EXERCISE:
According to the text on wildfire treatments and avoided losses, how many communities are at similar or greater exposure than Palisades and Altadena, CA?

EXTRACT START

This is the first in a multi-part effort to turn insight into impact. Next, we’ll examine what past investments have achieved—quantifying how proactive treatments have reduced wildfire risk, protected homes, and improved outcomes on the ground. By spotlighting both successes and missed opportunities, we can identify what works and where gaps remain.

Then, we’ll look ahead—modeling how different levels of future investment could shape outcomes across community safety and protection, while improving water quality, biodiversity, and economic resilience. This forward-looking analysis will expand the interactive platform, enabling users to explore both historical results and future scenarios to inform resilience funding and the public.

Together, these efforts form a data-driven roadmap for action, helping decision-makers invest wisely, scale what works, and secure lasting resilience for communities and landscapes alike.

methodology

HOW AVOIDED CONDITIONAL LOSS WAS DETERMINED

Avoided Conditional Loss calculations leveraged Vibrant Planet’s treatment scenario and risk reduction calculation methodologies, which are available in the Vibrant Planet Platform. The platform combined fire behavior modeling, geospatial overlays, resource and asset response functions to planned and unplanned disturbances, and economic valuation to estimate potential avoided losses from proactive wildfire treatments. Steps are summarized below, with additional details available in a comprehensive report

  • Step 1 – Selecting a Planning Area: Although there are over 300 communities that are at similar or greater exposure than Palisades and Altadena, CA, a subset was chosen to highlight well known communities that have significant exposure to wildfire from adjacent public lands where investment in treatment can significantly influence community exposure.

EXTRACT END
AVAILABLE DATA START

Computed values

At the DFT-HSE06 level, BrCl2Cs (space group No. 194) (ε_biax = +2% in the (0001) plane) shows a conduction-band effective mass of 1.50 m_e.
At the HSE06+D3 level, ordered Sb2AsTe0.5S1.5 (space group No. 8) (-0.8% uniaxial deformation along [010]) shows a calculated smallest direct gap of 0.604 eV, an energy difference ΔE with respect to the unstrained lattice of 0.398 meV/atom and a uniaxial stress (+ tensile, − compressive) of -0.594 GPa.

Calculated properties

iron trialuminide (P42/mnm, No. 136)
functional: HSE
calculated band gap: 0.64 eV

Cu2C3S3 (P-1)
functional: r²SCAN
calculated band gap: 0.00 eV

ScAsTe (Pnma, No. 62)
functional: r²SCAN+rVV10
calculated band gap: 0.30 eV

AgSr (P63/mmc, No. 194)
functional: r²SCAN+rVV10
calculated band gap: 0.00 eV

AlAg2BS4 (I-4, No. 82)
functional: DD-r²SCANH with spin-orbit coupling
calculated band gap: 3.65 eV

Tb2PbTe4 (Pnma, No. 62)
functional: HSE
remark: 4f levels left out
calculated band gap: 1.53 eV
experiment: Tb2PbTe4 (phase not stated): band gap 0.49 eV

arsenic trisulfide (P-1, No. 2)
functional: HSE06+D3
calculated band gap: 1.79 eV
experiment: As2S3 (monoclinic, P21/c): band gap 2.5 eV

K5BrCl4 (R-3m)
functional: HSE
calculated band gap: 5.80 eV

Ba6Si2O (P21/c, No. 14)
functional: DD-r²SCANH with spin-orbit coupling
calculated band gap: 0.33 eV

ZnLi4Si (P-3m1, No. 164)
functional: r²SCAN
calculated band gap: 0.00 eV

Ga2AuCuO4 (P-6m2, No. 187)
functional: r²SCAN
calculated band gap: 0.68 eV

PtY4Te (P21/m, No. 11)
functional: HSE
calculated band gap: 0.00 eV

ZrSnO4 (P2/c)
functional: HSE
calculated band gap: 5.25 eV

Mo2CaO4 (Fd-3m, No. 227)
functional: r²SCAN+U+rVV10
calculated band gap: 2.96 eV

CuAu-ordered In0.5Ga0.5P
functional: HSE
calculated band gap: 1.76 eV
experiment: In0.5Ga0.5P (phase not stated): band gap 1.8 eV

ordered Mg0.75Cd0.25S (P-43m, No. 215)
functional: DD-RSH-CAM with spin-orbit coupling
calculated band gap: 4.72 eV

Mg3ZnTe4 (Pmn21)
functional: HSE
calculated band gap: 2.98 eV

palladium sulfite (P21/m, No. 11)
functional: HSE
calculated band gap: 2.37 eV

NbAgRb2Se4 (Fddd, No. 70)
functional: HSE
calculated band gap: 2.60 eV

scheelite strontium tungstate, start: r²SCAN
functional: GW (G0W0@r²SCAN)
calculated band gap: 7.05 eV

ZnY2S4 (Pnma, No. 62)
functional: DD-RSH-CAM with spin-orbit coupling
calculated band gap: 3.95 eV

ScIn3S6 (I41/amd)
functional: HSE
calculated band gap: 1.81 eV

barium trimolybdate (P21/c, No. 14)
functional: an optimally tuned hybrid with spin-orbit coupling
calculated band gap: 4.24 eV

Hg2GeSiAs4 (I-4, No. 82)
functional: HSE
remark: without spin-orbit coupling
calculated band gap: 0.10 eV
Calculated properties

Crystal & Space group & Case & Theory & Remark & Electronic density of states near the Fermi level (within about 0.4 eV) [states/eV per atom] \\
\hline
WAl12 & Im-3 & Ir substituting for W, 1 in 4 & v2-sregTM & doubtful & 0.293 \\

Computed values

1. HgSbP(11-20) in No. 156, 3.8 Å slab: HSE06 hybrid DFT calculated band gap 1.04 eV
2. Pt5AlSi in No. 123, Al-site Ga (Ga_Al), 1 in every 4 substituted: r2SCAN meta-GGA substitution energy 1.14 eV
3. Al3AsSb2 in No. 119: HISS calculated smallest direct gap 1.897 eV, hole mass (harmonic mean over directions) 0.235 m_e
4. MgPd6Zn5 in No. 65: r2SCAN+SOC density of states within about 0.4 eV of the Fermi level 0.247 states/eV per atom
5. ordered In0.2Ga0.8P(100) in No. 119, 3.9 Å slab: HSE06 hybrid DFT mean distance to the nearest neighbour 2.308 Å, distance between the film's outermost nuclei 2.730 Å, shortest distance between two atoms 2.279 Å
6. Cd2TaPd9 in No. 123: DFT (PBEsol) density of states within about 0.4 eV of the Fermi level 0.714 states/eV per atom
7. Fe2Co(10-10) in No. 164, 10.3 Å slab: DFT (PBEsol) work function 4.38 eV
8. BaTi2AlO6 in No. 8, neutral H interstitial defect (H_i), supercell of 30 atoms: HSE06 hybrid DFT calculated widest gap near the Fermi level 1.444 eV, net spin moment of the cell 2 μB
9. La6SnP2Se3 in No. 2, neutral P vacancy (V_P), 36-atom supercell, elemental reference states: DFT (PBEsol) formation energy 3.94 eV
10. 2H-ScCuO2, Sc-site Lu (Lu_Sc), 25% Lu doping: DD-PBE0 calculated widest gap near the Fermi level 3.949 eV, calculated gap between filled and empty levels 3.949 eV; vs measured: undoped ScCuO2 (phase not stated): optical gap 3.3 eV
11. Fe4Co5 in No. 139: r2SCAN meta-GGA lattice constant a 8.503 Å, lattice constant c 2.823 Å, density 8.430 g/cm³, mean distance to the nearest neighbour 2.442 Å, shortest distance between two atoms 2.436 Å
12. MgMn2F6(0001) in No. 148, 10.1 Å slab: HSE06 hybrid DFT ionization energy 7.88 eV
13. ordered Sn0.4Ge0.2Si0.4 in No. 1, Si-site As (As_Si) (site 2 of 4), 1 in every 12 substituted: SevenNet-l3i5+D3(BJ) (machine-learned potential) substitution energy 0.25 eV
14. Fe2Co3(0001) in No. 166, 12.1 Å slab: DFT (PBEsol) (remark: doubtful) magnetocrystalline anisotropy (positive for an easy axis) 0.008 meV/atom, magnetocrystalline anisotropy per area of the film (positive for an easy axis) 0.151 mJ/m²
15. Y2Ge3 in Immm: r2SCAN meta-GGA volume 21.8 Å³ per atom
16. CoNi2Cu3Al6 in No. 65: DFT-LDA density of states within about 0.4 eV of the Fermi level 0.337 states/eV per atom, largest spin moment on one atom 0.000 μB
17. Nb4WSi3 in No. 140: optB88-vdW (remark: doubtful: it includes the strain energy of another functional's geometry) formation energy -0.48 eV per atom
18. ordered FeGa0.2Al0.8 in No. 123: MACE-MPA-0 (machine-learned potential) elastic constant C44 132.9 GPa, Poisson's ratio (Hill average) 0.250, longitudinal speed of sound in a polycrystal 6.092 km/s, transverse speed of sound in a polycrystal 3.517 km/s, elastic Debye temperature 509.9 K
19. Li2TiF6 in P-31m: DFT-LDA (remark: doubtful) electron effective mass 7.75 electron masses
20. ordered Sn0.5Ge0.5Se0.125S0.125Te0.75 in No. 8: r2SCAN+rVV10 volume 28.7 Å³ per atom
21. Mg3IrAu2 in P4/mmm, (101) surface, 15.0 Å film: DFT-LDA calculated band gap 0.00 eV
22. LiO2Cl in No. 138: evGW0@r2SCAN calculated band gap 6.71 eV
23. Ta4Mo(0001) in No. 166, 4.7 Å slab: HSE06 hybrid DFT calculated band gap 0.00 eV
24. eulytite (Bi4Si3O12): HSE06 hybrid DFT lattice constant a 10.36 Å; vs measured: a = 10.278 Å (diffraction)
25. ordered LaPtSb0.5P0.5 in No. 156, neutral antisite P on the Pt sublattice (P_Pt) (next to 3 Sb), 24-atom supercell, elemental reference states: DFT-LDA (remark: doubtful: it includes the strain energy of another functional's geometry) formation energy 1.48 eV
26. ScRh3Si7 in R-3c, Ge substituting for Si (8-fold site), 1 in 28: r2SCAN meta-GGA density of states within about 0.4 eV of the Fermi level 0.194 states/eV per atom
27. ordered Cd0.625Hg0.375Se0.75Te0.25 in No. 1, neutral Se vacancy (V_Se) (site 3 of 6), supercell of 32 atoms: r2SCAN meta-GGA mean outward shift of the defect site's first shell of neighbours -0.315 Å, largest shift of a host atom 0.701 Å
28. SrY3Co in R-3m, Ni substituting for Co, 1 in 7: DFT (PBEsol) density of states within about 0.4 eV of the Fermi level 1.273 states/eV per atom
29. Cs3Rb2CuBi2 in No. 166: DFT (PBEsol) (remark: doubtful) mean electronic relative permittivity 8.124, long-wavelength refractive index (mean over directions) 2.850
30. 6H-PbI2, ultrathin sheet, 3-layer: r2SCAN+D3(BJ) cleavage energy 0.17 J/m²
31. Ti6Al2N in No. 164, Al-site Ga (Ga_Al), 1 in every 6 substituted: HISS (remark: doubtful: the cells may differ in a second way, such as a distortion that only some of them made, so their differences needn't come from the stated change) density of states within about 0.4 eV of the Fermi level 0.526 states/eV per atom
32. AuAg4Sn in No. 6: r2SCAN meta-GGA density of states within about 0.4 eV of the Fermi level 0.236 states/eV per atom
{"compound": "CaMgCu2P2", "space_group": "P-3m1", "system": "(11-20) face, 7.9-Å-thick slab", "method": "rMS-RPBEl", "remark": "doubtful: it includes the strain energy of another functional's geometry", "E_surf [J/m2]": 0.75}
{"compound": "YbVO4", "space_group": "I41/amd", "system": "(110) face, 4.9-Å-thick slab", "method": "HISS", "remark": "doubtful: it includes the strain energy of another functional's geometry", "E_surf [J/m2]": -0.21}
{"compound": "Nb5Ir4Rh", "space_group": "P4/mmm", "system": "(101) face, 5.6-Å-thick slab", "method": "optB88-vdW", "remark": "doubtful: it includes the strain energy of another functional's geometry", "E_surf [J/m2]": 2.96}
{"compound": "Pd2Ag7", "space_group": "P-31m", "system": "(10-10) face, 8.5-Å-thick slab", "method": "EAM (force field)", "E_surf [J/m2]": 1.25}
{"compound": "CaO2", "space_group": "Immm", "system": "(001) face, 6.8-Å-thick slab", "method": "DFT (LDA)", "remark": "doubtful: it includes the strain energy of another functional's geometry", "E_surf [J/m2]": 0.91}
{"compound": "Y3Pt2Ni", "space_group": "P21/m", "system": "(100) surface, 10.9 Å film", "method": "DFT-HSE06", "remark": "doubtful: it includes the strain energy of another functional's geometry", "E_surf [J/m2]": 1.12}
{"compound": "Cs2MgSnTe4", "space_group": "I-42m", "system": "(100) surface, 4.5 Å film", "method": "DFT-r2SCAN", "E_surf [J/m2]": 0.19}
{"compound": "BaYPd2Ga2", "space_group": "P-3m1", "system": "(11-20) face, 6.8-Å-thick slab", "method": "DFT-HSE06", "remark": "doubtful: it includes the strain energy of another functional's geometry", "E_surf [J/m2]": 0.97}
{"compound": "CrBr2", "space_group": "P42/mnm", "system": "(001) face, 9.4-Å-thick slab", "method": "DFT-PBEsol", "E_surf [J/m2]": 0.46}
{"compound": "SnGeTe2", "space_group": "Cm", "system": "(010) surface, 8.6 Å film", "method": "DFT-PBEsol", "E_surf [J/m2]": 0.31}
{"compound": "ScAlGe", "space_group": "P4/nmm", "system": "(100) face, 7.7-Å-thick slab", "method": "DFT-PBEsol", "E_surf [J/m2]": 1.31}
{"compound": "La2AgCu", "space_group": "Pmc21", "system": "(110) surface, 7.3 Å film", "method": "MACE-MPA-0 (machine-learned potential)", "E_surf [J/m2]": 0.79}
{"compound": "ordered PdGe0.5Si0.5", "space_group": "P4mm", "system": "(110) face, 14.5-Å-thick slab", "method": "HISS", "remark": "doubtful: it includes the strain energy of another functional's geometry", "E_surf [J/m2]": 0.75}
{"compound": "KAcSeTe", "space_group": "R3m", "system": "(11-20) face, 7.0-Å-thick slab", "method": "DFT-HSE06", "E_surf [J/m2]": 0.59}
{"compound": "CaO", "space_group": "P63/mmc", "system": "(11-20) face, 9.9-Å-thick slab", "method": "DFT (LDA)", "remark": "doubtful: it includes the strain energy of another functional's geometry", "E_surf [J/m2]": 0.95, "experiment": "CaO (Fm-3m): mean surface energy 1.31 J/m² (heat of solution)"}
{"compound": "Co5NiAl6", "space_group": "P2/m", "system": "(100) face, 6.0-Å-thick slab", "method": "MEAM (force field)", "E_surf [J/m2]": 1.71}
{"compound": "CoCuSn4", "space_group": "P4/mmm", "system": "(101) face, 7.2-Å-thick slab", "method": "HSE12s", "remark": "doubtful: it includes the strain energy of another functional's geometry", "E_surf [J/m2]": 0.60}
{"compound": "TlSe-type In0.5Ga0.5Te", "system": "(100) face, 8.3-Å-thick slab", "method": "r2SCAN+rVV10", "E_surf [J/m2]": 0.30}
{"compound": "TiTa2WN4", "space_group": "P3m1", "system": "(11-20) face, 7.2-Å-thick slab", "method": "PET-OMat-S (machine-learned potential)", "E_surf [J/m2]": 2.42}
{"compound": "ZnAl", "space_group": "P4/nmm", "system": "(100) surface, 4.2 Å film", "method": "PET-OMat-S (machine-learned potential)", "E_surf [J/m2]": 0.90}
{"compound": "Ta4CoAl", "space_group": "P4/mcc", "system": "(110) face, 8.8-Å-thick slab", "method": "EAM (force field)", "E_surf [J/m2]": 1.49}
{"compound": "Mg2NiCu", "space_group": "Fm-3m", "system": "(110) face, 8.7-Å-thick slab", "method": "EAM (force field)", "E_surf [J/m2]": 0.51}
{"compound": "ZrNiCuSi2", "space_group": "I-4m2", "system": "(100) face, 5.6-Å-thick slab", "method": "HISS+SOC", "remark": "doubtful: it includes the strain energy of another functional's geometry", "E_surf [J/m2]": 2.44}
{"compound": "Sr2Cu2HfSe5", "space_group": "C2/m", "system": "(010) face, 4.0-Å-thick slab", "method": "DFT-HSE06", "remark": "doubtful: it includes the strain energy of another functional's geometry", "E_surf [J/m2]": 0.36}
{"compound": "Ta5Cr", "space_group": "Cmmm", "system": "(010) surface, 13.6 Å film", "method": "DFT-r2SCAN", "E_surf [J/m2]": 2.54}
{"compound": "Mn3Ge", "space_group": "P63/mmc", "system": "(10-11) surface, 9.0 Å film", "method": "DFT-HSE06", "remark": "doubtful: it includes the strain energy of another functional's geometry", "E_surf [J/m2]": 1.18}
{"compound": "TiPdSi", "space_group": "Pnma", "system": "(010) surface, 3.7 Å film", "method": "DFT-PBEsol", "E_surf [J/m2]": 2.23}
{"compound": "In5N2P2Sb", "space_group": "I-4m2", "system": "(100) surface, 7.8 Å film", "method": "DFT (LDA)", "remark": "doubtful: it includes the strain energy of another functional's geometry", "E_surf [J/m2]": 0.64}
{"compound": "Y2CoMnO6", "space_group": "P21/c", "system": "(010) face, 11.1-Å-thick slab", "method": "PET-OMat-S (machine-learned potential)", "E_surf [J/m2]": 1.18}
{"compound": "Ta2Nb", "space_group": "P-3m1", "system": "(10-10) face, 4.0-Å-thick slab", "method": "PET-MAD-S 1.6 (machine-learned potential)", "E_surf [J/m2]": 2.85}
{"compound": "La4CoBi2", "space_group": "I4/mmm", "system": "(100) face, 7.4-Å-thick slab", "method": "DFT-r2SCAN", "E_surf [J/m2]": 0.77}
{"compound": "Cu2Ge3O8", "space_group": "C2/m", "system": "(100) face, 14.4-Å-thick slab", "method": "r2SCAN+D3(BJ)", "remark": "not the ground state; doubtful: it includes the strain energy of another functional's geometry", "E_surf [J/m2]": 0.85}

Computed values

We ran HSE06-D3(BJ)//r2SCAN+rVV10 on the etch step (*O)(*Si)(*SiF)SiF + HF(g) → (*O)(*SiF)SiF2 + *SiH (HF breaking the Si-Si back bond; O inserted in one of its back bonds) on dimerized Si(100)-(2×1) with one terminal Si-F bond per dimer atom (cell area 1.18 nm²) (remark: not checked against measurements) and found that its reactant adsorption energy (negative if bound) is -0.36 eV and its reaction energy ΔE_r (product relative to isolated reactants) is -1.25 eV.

AVAILABLE DATA END

SOLVED EXERCISE:
Over 300 communities.